Notwithstanding the provisions of the Constitution, the CPC and the settled
principle binding the parties, the Court of Appeal after noting that the judge
had acquitted the respondents of murder and convicted the respondents on the
lesser charge of robbery with hurt punishable under s 394 of the Penal Code, set
aside the conviction of the respondents on the lesser charge of robbery and
convicted the respondents on the original charge of murder under s 302 read with
s 34 of the Penal Code, which carries with it not only the mandatory death
penalty but raises the further question as to whether the respondents have also
lost the right of appeal against a death sentence and the right to equal
protection of the laws.
Double Jeopardy
It was not open to the respondents to plead the previous
acquittal under s 239 CPC before the Court of Appeal in the prescribed form:
The accused says that by virtue of section 239 of the
Criminal Procedure Code he is not liable to be tried, …
because
the respondents were in an appellate court and not before a trial court. They
were entitled to assume that the Court of Appeal would construe all powers
conferred on it by the Supreme Court of Judicature Act subject to art 11(2).

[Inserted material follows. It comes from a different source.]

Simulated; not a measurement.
{"title": "Later ligand exchange, on amorphous SiO₂ with 4.1 OH per nm²: first MoCl₅ binds at O–H and loses Cl as HCl; and in this step the grafted group loses Cl as HCl to another O–H", "sort": "later ligand exchange", "process": "Steps of this sort occur in a precursor's half-cycle of atomic layer deposition. These molecules and this surface are one of many combinations that were calculated for comparison, and need not be a working process.", "equation": "O–H* + O–MoCl₄* → (O)₂MoCl₃* + HCl", "notation": "A star marks what is bound to the surface. The atoms before a grafted atom count the surface's hydrogens that its ligands have taken, and it may be bonded to more.", "surface": "amorphous SiO₂ with 4.1 OH per nm², carrying the product of O–H* + MoCl₅ → O–MoCl₄* + HCl. Its Mo atom is bonded to one O and one OH of the face's own", "molecules": ["MoCl₅, molybdenum pentachloride", "HCl, hydrogen chloride"], "series": [{"series": "on several surfaces: first MoCl₅ binds at X–H and loses Cl as HCl; and in this step the grafted group loses Cl as HCl to another X–H", "what_changes": "the surface", "here": "amorphous SiO₂ with 4.1 OH per nm²"}, {"series": "on amorphous SiO₂ with 4.1 OH per nm²: first MCl₅ binds at O–H and loses Cl as HCl; and in this step the grafted group loses Cl as HCl to another O–H", "what_changes": "the central atom M", "here": "Mo"}, {"series": "on amorphous SiO₂ with 4.1 OH per nm²: first a precursor of Mo binds at O–H and loses Cl as HCl; and in this step the grafted group loses Cl as HCl to another O–H", "what_changes": "the rest of the precursor", "here": "MoCl₅"}, {"series": "on amorphous SiO₂ with 4.1 OH per nm²: MoCl₅ loses one Cl after another, the first as it arrives from the gas", "what_changes": "the number of ligands already lost", "here": 1}], "method": {"slab": "The slab was cut from a glass that the learned potential PET-MAD-S 1.6 quenched from the melt, and that r²SCAN+rVV10 relaxed to zero stress. Its lower part is held, and the cut bonds there are capped with H or OH. That potential chose which silanols to condense, and annealed the top, and r²SCAN+rVV10 then chose among several forms. This is one patch of 1.5 nm² of one glass, whose sites differ from each other and from other patches'. It has strained small rings, and hollows about 5 Å deep. The first exchange was kept to silanols with another Si's within 3.2 Å, so that a second is in reach. For this record DFT relaxed all but the 34 held atoms of the slab's 105 (MoSi₂₉H₁₁O₆₀Cl₄), in a periodic cell of 12.05 by 12.04 Å at 91° (1.45 nm²) that is 25 Å high.", "dft": "Plane-wave PAW DFT in our DFT code, with a cutoff of 540 eV (around which the plane waves fade out), the Γ point alone, Gaussian smearing of 0.01 eV and a dipole correction. Each gas is one molecule in a box, at the same cutoff. Structures were converged on r²SCAN+rVV10's own forces, to 0.03 eV/Å unless a doubt says otherwise, by our optimiser, in which a learned potential only chooses the next point. Each energy is then a single point with a search for lower electronic states, magnetic ones included. The values in HSE06-D3(BJ), rev-vdW-DF2 and RPBE are such single points on r²SCAN+rVV10's structures, and not those methods' own minima or saddles. RPBE has no dispersion term, so can put a state that dispersion binds, as it does a large adsorbed molecule, far too high.", "search": "Paths were searched with the potential PET-MAD (PET-MAD-S 1.6, learned from r²SCAN without spin), with D3(BJ) added. From 15 choices of reacting atoms it relaxed 197 poses with the bonds half made, tried to climb from 32 of them to saddles, and drove the bonds from 20 other starts, and found 42 paths, repeats included. The choices were of these sorts: at an OH bonded to one Mo and one Si, with that group's own hydrogen; at an OH bonded to one Si, with that group's own hydrogen; at an OH bonded to one Mo and one Si, with the proton of a neighbour, an OH bonded to one Si. A second learned potential made 178 further searches for saddles. 6 of the lowest paths were then tried in DFT. The record gives one that runs downhill from the gas if there is one, and otherwise the lowest, preferring those without side reactions. Each saddle has a negative curvature in DFT, and was followed down on both sides. A lower path, or another reaction altogether, may exist.", "clusters": "A value “on a cluster” is the slab's in HSE06-D3(BJ), plus the named method's less HSE06-D3(BJ)'s on H7Cl4MoO4Si2, which is cut from each structure around the reacting atoms, with H on its 5 cut bonds. A gas is its own cluster. Those runs are our DFT code's, all-electron and scalar-relativistic, with the functionals in x2c-TZVPPall with added diffuse functions, and with no counterpoise correction. CCSD(T) is on restricted Hartree–Fock orbitals, with a frozen core and frozen natural orbitals, in x2c-TZVPPall, and MP2 adds the step to x2c-QZVPPall with diffuse functions, without extrapolating. Whatever the cluster leaves out, such as most of a molecule's binding by dispersion, stays the hybrid's. As a test of the cut, the change from r²SCAN+rVV10 to HSE06-D3(BJ) in the barrier differs by 0.01 eV between cluster and slab, or 2% of that value.", "zero_point_terms": "They are harmonic, from the vibrations of 12 atoms at and around the reacting bonds, with all the others held.", "warnings": "The optimiser's points go through the program's interface for dynamics, which can warn of a trajectory's energy whenever the search jumps to an unrelated structure. A real change of electronic state at a given structure shows against its single point, and is then listed as a doubt."}, "known_errors": ["This sort of step missed our check against measurements. Against 4 measured apparent activation energies, of silanes with silica's OH and of water with Al–CH₃, with zero-point terms added, r²SCAN+rVV10 was off by 0.27 eV on average (31% of their mean size), and too low in 2. On the same structures the error was 0.26 eV (30%) in HSE06-D3(BJ), 0.28 eV (33%) in rev-vdW-DF2, 0.48 eV (56%) in RPBE. Of 5 differences over 0.3 eV between those cases, r²SCAN+rVV10 had the right sign in 3, and was off by 0.45 eV (55%) on average. One reference was measured in supercritical CO₂, and one is our slope through two measured rates. No barrier of a metal precursor, or on a nitride, was checked. As a rough test of energies, one molecule's ligand exchanges in r²SCAN+rVV10 released this share of a whole cycle's measured heat, which includes the film's condensation: 72% for Al₂O₃.", "In 97 random steps of this kind, searched with one potential, a second search with twice the tries found a path more than 0.1 eV lower, or one with no barrier, in 16, where barriers averaged 0.9 eV. Three slower ones hadn't ended, and neither search can find a mechanism that wasn't among its routes.", "On our structures, mostly of non-metals, VASP's single points repeated 133 of r²SCAN+rVV10's barriers to 0.008 eV on average (1% of their mean size), and 159 reaction energies to 0.012 eV (1%). A finer k-mesh moved such values by under 0.01 eV on average (under 1%), and by 0.17 eV at most.", "Energies are electronic ones, extrapolated to no smearing, with no zero-point, thermal or entropy terms and no spin–orbit coupling. They hold for this slab and coverage, and the slab's size wasn't varied for this case."], "doubts": ["Some of these results are doubtful; see the notes after them."], "reacting_bonds": {"site_and_mechanism": "at an OH bonded to one Mo and one Si, with the proton of a neighbour, an OH bonded to one Si", "bonds_to_form": ["H100–Cl102"], "bonds_to_break": ["O99–H100"], "pairs_that_the_search_drew_together": ["H97–O99"], "bonds_free_to_break_or_stay": ["Mo101–Cl102", "O96–H97"]}, "outcome": "One saddle was found on the path. The step's largest rise is from the surface before the step to the products apart.", "values": [{"quantity": "barrier", "definition": "The energy of the saddle less that of the surface before the step. The path itself starts 0.51 eV above the latter, and no barrier between those two was calculated.", "eV": {"r²SCAN+rVV10": 0.55, "CCSD(T) on a cluster": 0.69, "HSE06-D3(BJ)": 0.61, "rev-vdW-DF2": 0.53, "RPBE": 0.71, "ωB97M-V on a cluster": 0.67}, "agreement": "The slab's 3 methods with dispersion span 0.08 eV, or 15% of r²SCAN+rVV10's value.", "zero_point_term_to_add_eV": {"r²SCAN+rVV10": -0.12}}, {"quantity": "reverse barrier", "definition": "The energy of the saddle less that of the path's end.", "eV": {"r²SCAN+rVV10": 0.0, "CCSD(T) on a cluster": 0.05, "HSE06-D3(BJ)": 0.02, "rev-vdW-DF2": 0.01, "RPBE": 0.04, "ωB97M-V on a cluster": 0.05}, "agreement": "The slab's 3 methods with dispersion span 0.02 eV.", "zero_point_term_to_add_eV": {"r²SCAN+rVV10": -0.03}}, {"quantity": "largest rise", "definition": "Each method's own largest rise from one state to a later one, between the reactants and the products, among the states that it calculated. In r²SCAN+rVV10 it's from the surface before the step to the products apart.", "eV": {"r²SCAN+rVV10": 0.97, "CCSD(T) on a cluster": 0.84, "HSE06-D3(BJ)": 0.85, "rev-vdW-DF2": 0.89, "RPBE": 0.71, "ωB97M-V on a cluster": 0.84}, "agreement": "The slab's 3 methods with dispersion span 0.12 eV, or 12% of r²SCAN+rVV10's value.", "zero_point_term_to_add_eV": {"r²SCAN+rVV10": -0.16}}, {"quantity": "reaction energy", "definition": "The energy of the products apart less that of the surface before the step. It's negative where the step releases energy. The surface after was relaxed from this path's end, and may not be in its lowest form.", "eV": {"r²SCAN+rVV10": 0.97, "CCSD(T) on a cluster": 0.84, "HSE06-D3(BJ)": 0.85, "rev-vdW-DF2": 0.89, "RPBE": 0.47, "ωB97M-V on a cluster": 0.84}, "agreement": "The slab's 3 methods with dispersion agree on the sign, and span 0.12 eV, or 12% of r²SCAN+rVV10's value. RPBE, without dispersion, has the same sign as r²SCAN+rVV10.", "zero_point_term_to_add_eV": {"r²SCAN+rVV10": -0.16}}, {"quantity": "reaction energy before anything leaves", "definition": "The energy of the path's end less that of the surface before the step.", "eV": {"r²SCAN+rVV10": 0.55, "CCSD(T) on a cluster": 0.63, "HSE06-D3(BJ)": 0.59, "rev-vdW-DF2": 0.52, "RPBE": 0.67, "ωB97M-V on a cluster": 0.62}, "agreement": "The slab's 3 methods with dispersion agree on the sign, and span 0.07 eV, or 13% of r²SCAN+rVV10's value. RPBE, without dispersion, has the same sign as r²SCAN+rVV10.", "zero_point_term_to_add_eV": {"r²SCAN+rVV10": -0.09}}, {"quantity": "desorption energy of what leaves", "definition": "The energy of the products apart less that of the path's end. It includes the surface's relaxation afterwards, and no barrier to it was searched for.", "eV": {"r²SCAN+rVV10": 0.42, "CCSD(T) on a cluster": 0.21, "HSE06-D3(BJ)": 0.26, "rev-vdW-DF2": 0.37, "RPBE": -0.2, "ωB97M-V on a cluster": 0.23}, "agreement": "The slab's 3 methods with dispersion agree on the sign, and span 0.16 eV, or 38% of r²SCAN+rVV10's value. RPBE, without dispersion, has the opposite sign to r²SCAN+rVV10.", "zero_point_term_to_add_eV": {"r²SCAN+rVV10": -0.07}}], "rate_constants": {"about": "log₁₀ of rates in s⁻¹ over one saddle at one site, by harmonic transition-state theory. Each takes its method's energies, and r²SCAN+rVV10's quantum vibrations of the atoms that the zero-point terms cover, with those under 50 cm⁻¹ raised to that. The spread is that of the methods with dispersion. It isn't the whole error, since tunnelling, other paths, anharmonic motion and the other atoms' entropy are left out. None is given where a barrier is too low for the theory, or from a molecule that the method binds by under 3kT. They haven't been checked against measurements, and aren't rates of growth or etching.", "tables": [{"of": "From the surface before the step over the saddle. The products lie above this saddle, so the whole step can be far slower.", "rates": [{"celsius": 100, "log10_per_second": {"r²SCAN+rVV10": 6.3, "CCSD(T) on a cluster": 4.5, "HSE06-D3(BJ)": 5.5, "rev-vdW-DF2": 6.6, "RPBE": 4.1, "ωB97M-V on a cluster": 4.7}, "spread_in_decades": 2.1}, {"celsius": 200, "log10_per_second": {"r²SCAN+rVV10": 7.5, "CCSD(T) on a cluster": 6.1, "HSE06-D3(BJ)": 6.9, "rev-vdW-DF2": 7.7, "RPBE": 5.8, "ωB97M-V on a cluster": 6.3}, "spread_in_decades": 1.6}, {"celsius": 300, "log10_per_second": {"r²SCAN+rVV10": 8.3, "CCSD(T) on a cluster": 7.1, "HSE06-D3(BJ)": 7.8, "rev-vdW-DF2": 8.5, "RPBE": 6.9, "ωB97M-V on a cluster": 7.3}, "spread_in_decades": 1.4}, {"celsius": 400, "log10_per_second": {"r²SCAN+rVV10": 8.8, "CCSD(T) on a cluster": 7.8, "HSE06-D3(BJ)": 8.4, "rev-vdW-DF2": 9.0, "RPBE": 7.7, "ωB97M-V on a cluster": 8.0}, "spread_in_decades": 1.2}]}]}, "notes": ["A separate search over sites and conformers found no product of this equation alone that lies more than 0.05 eV below this path's."], "states": {"about": "All of these are r²SCAN+rVV10's, unless a key names another method. An atom's number is its place in the cell, and a bonded neighbour is any atom within about 1.3 times the sum of the covalent radii, which at a saddle can be a mere contact. Energies count from the surface before the step, with any arriving gas far away. An imaginary wavenumber is from DFT's curvature along a direction that the optimiser's model gave, so its size is a lower limit. Stiff vibrations are the harmonic ones above 1300 cm⁻¹, of the atoms around the reacting bonds alone. Atoms' moments are Hirshfeld's. A slab's gap and edges are those of the whole thin slab at its k-points, surface states and underside included, so they aren't the material's own. Where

(See arts 4 and 162 of the Constitution). The Court of Appeal has not given any
reasons for having decided to convict the respondents when they did not stand
charged with murder. It is not clear if they were given an opportunity to
respond to any charge and or call witnesses before the Court of Appeal stepped
into the shoes of a trial court and convicted the respondents.
Trial Level Protection
Sections
239 and 240 of the CPC are designed as a trial level protection, to protect a
person against being twice put in jeopardy for the same offence of which he was
acquitted. Appellate courts are accordingly required to order a retrial to get
around the rule against double a jeopardy or being tried again. The plea of
previous acquittal does not protect a person where the prosecution appeals
because the appeal does not subject the respondent to a second jeopardy in its
constitutionally defined sense before the appellate courts. The High Court,
where it sits as a superior court hearing appeals from the Subordinate Courts,
must also abide by art 11(2); there would be double jeopardy if the appellate
court takes on the trappings of a trial court and convicts and sentences
appellants as if it is a trial court. It is useful to note the powers of a Court
of Appeal when hearing civil and criminal cases.
Section
37(5) of the Supreme Court of Judicature Act (Cap 322) empowers the Court of
Appeal with the discretion to:
1 draw
inference of facts;
2 give
any judgment;
3 make any
order which ought to have been given or made, and make such further or other
orders as the case requires in its civil jurisdiction.
The
powers of the Court of Appeal in criminal cases are different. Section 54(2)
empowers the court to:
1 confirm,
reverse or vary the decision of the trial court;
2 order
a retrial;
3 remit
the matter with the opinion of the Court of Appeal to the trial court might have
exercised (ie subject to section 239) [my observation];
4 make such
order in the matter as it may think just;
5 may by
such order exercise any power which the trial court might have exercised.
The
powers in s 54 cannot be exercised in favour of all or any of the respondents or
parties, although the respondents or parties have not appealed from or
complained against the decision. In this case, the respondents who were
acquitted of murder and convicted of the lesser offence neither appealed the
conviction nor complained against their acquittal on the murder case.
The
powers in s 54 (Cap 322), unlike the powers in s 37, however, cannot be
exercised without having regard to the constitutional provisions in arts 5,
9(1), 11(2), 12(1) and 162. The Court of Appeal appears to have done so.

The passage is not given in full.